How do women become Living Goods promoters?

We choose a community that’s got a high need for these kinds of products and speak to the local leaders who recommend people to us. We try to pick the very best, with a good mixture of commitment to service and ability to run a small business. We train them up over a couple of weeks, focusing on everything they need to know about community health and on how to run a business. Then they head out to their communities with a ‘Business in a Bag’ and $60 (£36)-worth of products, which they then pay back over a year. This is where the microfinance comes in.

What role do you play in the business?

My job is actually about getting other people to copy our business model. We’re the opposite of a competitive business. We want to give our model away to anyone who wants to run it. Our focus at the moment is global NGOs.

There’s this longstanding challenge in community health. People are starting to really understand the evidence about it saving lives, but programmes are expensive to run and you need to keep fundraising for them. Organisations are really excited about our model because it allows the promoters to make money themselves, and it’s really cost-effective because we cover a lot of our costs.

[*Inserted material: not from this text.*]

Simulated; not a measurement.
{"formula": "MgGeO3", "space_group": "Pbca", "property": "point defect", "of": {"defect": "Ho on Mg's site", "site": ["Mg", "8c", 0.1583, 0.1222, 0.5115]}, "method": {"name": "HSE06 supercell at one k-point, with the atoms held where r²SCAN left them after a search in PBEsol, and corrected for its size, with the 4f electrons of Ho held in the core, as many as Ho³⁺ has", "program": "VASP 6.6.1, with our DFT code for the band gap and the permittivities, and pydefect 0.10.1 for the correction", "known_error": "This sort of defect wasn't checked systematically, but donors' levels deeper than 0.1 eV were 0.3 eV from measured ones on average, and anion vacancies' 0.5 eV; any level at which the 4f shell of Ho gains or loses an electron is missing, and so is any charge that needs one."}, "notes": ["Charges from +1 to −1 were calculated, in a supercell of 160 atoms whose images lie 10.4 Å apart. There, at one mean-value k-point, away from Γ, VASP relaxed twelve defect structures with PBEsol, and then, with r²SCAN, the best at each charge that the defect held. A relaxation stops, often at its first step in the second functional, once it is predicted to gain under 4 meV more in the first or 8 meV in the second, and that gain is counted. One that runs out of steps may have up to 50 meV left. The size correction (after Kumagai and Oba) uses a static permittivity of 7.6 to 8.0 by axis. Of two sites it is on the one that is lowest at a charge of +1, by 0.13 eV in PBEsol. Its other charges were started only there, and on another site its levels may differ.", "This Ho has its usual valence at a charge of +1, so at −1 the last electrons may be trapped on the host's atoms beside it. Only the nearest neighbours are listed, so longer bonds may be left out.", "The remaining notes are on the crystal's structure and ground state.", "A real form can lie above another if it is made at high pressure or temperature. DFT can also misrank two forms, as r²SCAN puts rutile above anatase, and hcp Co above bcc.", "The gap in r²SCAN is typically 20 to 30% too narrow, by our tests."], "caution": "Some of these results are doubtful; see the notes after them.", "structure": {"cell": {"a": 5.344, "b": 18.852, "c": 8.947}, "sites": [["Mg", "8c", 0.1506, 0.1233, 0.1569], ["Mg", "8c", 0.1583, 0.1222, 0.5115], ["Ge", "8c", 0.0406, 0.7293, 0.6547], ["Ge", "8c", 0.1939, 0.0278, 0.8398], ["O", "8c", 0.0195, 0.6791, 0.1596], ["O", "8c", 0.0335, 0.6871, 0.4853], ["O", "8c", 0.1283, 0.5557, 0.678], ["O", "8c", 0.1616, 0.1931, 0.7085], ["O", "8c", 0.1696, 0.5696, 0.988], ["O", "8c", 0.184, 0.5647, 0.3379]], "relaxed_in": "r²SCAN", "starting_structure": "a calculated one from the Materials Project"}, "values": {"host_band_gap_eV": 4.99, "stable_charges": null, "transition_levels": [{"charges": "+1/-1", "above_valence_band_eV": null, "below_conduction_band_eV": null}]}, "ground_state": {"method": "r²SCAN", "program": "our DFT code", "energy_above_hull_meV_per_atom": 6, "magnetic_order": "none"}, "notes_on_the_results": {"notes": ["VASP then ran HSE06 on three of the defect's structures and on the perfect cell, with the atoms held. Those are the states that were stable in r²SCAN or might become so, and the hybrid hasn't tested any other charge. The valence-band top is the perfect cell's highest level, moved by r²SCAN's step from its k-point to the true top, and the gap of 5.0 eV is HSE06's by our DFT code.", "As the Fermi level rises through the gap, the defect's charge seems to go from +1 to −1. (+1/−1) isn't settled: at a charge of 0, the study in r²SCAN, with self-interaction taken out, traps its electron, and the hybrid binds it less than that study does, and by under 0.6 eV if at all, on a structure from that study. Whatever that state's energy, the charges +1 and −1 cross 4.51 eV above the valence-band top and 0.48 eV below the conduction-band bottom, so the donor level is at least that deep. The charge of −1 may not be stable at all, since the state at a charge of 0 may lie lower.", "Counting from the valence-band top, the study from r²SCAN's energies, in the same gap, has (+1/0) at 4.44 eV; (0/−1) at 4.44 eV. That study's energy at a charge of 0 isn't plain r²SCAN's, whose self-interaction tends to spread a carrier. The trapped electron's energy is taken from its orbital, as calculated in the same structure without that carrier. Not all of that study's levels are settled.", "At a charge of +1, it has 6 O at 2.17 to 2.28 Å, where Mg had 6 O at 2.01 to 2.26 Å. At a charge of −1, it has 6 O at 2.15 to 2.40 Å, where Mg had 6 O at 2.01 to 2.26 Å, and lies 0.4 Å off the site, and one O atom has moved 1.4 Å towards the defect's site.", "With self-interaction taken out, the study in r²SCAN traps an electron 0.56 eV from the conduction-band bottom, at a charge of 0. Methods can differ by half an eV or more on such a carrier, even on one structure.", "The 4f electrons of Ho are held in the core, so any band edge, level or trapping that they would bring is left out. At a charge of −1 the extra electrons spread widely from each of the search's usual starting structures that settled in PBEsol, whose conduction band lies too low. So four distorted starting structures were relaxed again at a k-point where that band lies 0.54 eV higher. The lowest structure that kept those electrons localised was relaxed in r²SCAN at the usual k-point, and kept them there too.", "These further numbers aren't settled. A state at a charge of 0 isn't counted, since a carrier is bound less than in r²SCAN with its self-interaction taken out. If it is counted, then by HSE06's own states, at +1, 0 and −1, (+1/0) lies 0.10 eV inside the conduction band.", "HSE06 often makes so wide a gap too narrow, by a few tenths of an eV or, in the widest, by over 2 eV, so levels may lie further from one edge or both than is given, and one just inside the true gap may be missed.", "The remaining notes are on the crystal's structure and ground state.", "The crystal lies 6 meV per atom above another structure of this formula, a measured one (COD 9000963) in space group C2/c."]}, "run_times": {"this_property": ["Our DFT code, r²SCAN single point (80 atoms, 12 k-points): 13 s on 16 vCPUs (AMD EPYC).", "Our DFT code, HSE06 single point (80 atoms, 8 k-points): 3.9 min on 32 vCPUs (AMD EPYC).", "Our DFT code, r²SCAN single point with band energies (80 atoms, 24 k-points, bands at 4 k-points): 32 s on 16 vCPUs (AMD EPYC).", "Our DFT code, r²SCAN DFPT Γ-point phonons, permittivity and Born charges with their ground state (80 atoms, 12 k-points, further k-points of its own for the field's response): 18 min on 16 vCPUs (Intel Xeon).", "pydefect, finite-size charge corrections, 22 runs: 2 to 6 s each on 4 vCPUs, summing to 62 s.", "Its runs, timed or not, include those on the perfect crystal, and the semilocal search for the defect's structures."]}}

Why is Living Goods so special?

I think the reason the whole business is so exciting to me is because the challenge of distribution applies to so many countries in the world and we’re trying to solve that problem.

There’s been this big trend in recent years for people designing really great products for bottom-of-the-pyramid customers, but then that often stops at the product-design phase. You get this fantastic solar light, but no way of getting it to the customer in a way that’s affordable to them. We get to do it and employ tons of people along the way.